→ **What the task asks**
Write out each line of the entries below that holds the word "potential".

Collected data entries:

DFT results

Formula & Space group & Case & Method & Remark & Formation energy [eV] \\
\hline
cadmium indium aluminum oxide Cd3InAlO6 & R3m & neutral O vacancy (VO) (site 3 of 6), 33-atom cell, from the pure elements & r2SCAN+rVV10 & - & 2.72 \\
zirconium tantalum germanide Zr2TaGe2 & P4/mbm & neutral Ge-on-Zr antisite defect (GeZr), 40-atom cell, from the pure elements & r2SCAN+D3(BJ) & - & 4.19 \\
ordered Sr0.5Ca0.5TiO3 & I-42m & neutral O vacancy (VO) (site 2 of 2), 40-atom cell, from the pure elements & DFT-PBEsol & doubtful & 5.49 \\
intermetallic Ba2Sr2Pd & P4/mmm & neutral H interstitial defect (H_i), 30-atom cell, from the pure elements & PET-OMat-S (machine-learned potential) & - & -0.43 \\
ordered AlTa0.5Nb0.5O4 & C2 & neutral Ta-on-Al antisite defect (TaAl) (site 2 of 2), 24-atom cell, from the pure elements & SOGGA & doubtful & 2.94 \\
Cd3SeTe2 & P2 & neutral Te vacancy (VTe) (site 3 of 3), 24-atom cell, from the pure elements & DFT-PBEsol & doubtful: it relaxed to a cell whose proportions differ from the given one's by over 8% & 2.38 \\
MgZn5S5Te & P3m1 & neutral Zn-on-Mg antisite defect (ZnMg), 48-atom cell, from the pure elements & MACE-MPA-0 (machine-learned potential) & - & 1.13 \\
zirconium indium telluride Zr4InTe8 & R-3m & neutral In-on-Te antisite defect (InTe) (3-fold site), 26-atom cell, from the pure elements & DFT-r2SCAN & - & 2.91 \\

First-principles data

* SrSi4O9 (Ama2): a search for surface states (r2SCAN) semilocal-DFT surface bandgap 4.99 eV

According to PET-OMAD-S (machine-learned potential), In4Ga2PSb5 (space group P3m1) has a bulk modulus K of 45 GPa.
According to PBE, RuSe2 (space group Pnnm) has a bulk modulus K of 129 GPa.
According to RPBE, hexagonal NaLiHg (space group P-6m2, hexagonal) has a bulk modulus K of 18 GPa.
According to SevenNet-l3i5+D3(BJ) (machine-learned potential), Mg2SbI (space group R3m) has a bulk modulus K of 29 GPa.
At the revPBE level, WC-type TaC (space group P-6m2, hexagonal) shows a bulk modulus K of 290 GPa. Experimentally, TaC (Fm-3m) has a bulk modulus of 330 GPa (298 K, isothermal).
According to PBEsol, monoclinic YSc2InN4 (space group P2/m, monoclinic) has a bulk modulus K of 190 GPa.
At the r²SCAN level, cubic Sc3Tl (space group Pm-3m, cubic) shows a bulk modulus K of 64 GPa.
At the MACE-MPA-0 (machine-learned potential) level, monoclinic CrFeB8 (space group P2/m, monoclinic) shows a bulk modulus K of 275 GPa.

First-principles data

With rev-vdW-DF2, we obtain for Nb substituting for Pt in 1T-PtSe2 [P-3m1] (1 in 9) a substitution energy of -0.4 eV.
Calculations on the (10-10) wurtzite GaN surface (8.3 Å thin film) with vdW-DF-cx yield an electron affinity of 4.0 eV. In the lab, the (10-10) surface of GaN (P63mc) shows an electron affinity of 4.06 eV ((10-10) face, scanning tunnelling spectroscopy in vacuum).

crystal, space group, method, formation energy [eV per atom]
monoclinic W3VO8, "C2/m, no. 12", WC, -2.2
Q: What does r²SCAN give for InF3 (Pm-3m)?
A: The average volume per atom is 17.8 Å³ per atom.
Experimentally, InF3 (R-3c) has a volume of 15.19 Å³/atom (diffraction).

Task: estimate the PET-OMAD-S (machine-learned potential) result for rhombohedral ordered In1.5Ga0.5O3 (R3).
Answer: average volume per atom 11.9 Å³ per atom

Task: estimate the PBE+D3(BJ) result for rhombohedral Mn3VO8 (R-3m) (uniaxial [11-20] strain of +0.75%).
Answer: average volume per atom 11.0 Å³ per atom

Task: estimate the MACE-MPA-0+D3(BJ) (machine-learned potential) result for LaCuOTe (P4/nmm).
Answer: average volume per atom 19.6 Å³ per atom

→ **Response below**
intermetallic Ba2Sr2Pd & P4/mmm & neutral H interstitial defect (H_i), 30-atom cell, from the pure elements & PET-OMat-S (machine-learned potential) & - & -0.43 \\
MgZn5S5Te & P3m1 & neutral Zn-on-Mg antisite defect (ZnMg), 48-atom cell, from the pure elements & MACE-MPA-0 (machine-learned potential) & - & 1.13 \\
According to PET-OMAD-S (machine-learned potential), In4Ga2PSb5 (space group P3m1) has a bulk modulus K of 45 GPa.
According to SevenNet-l3i5+D3(BJ) (machine-learned potential), Mg2SbI (space group R3m) has a bulk modulus K of 29 GPa.
At the MACE-MPA-0 (machine-learned potential) level, monoclinic CrFeB8 (space group P2/m, monoclinic) shows a bulk modulus K of 275 GPa.
Task: estimate the PET-OMAD-S (machine-learned potential) result for rhombohedral ordered In1.5Ga0.5O3 (R3).
Task: estimate the MACE-MPA-0+D3(BJ) (machine-learned potential) result for LaCuOTe (P4/nmm).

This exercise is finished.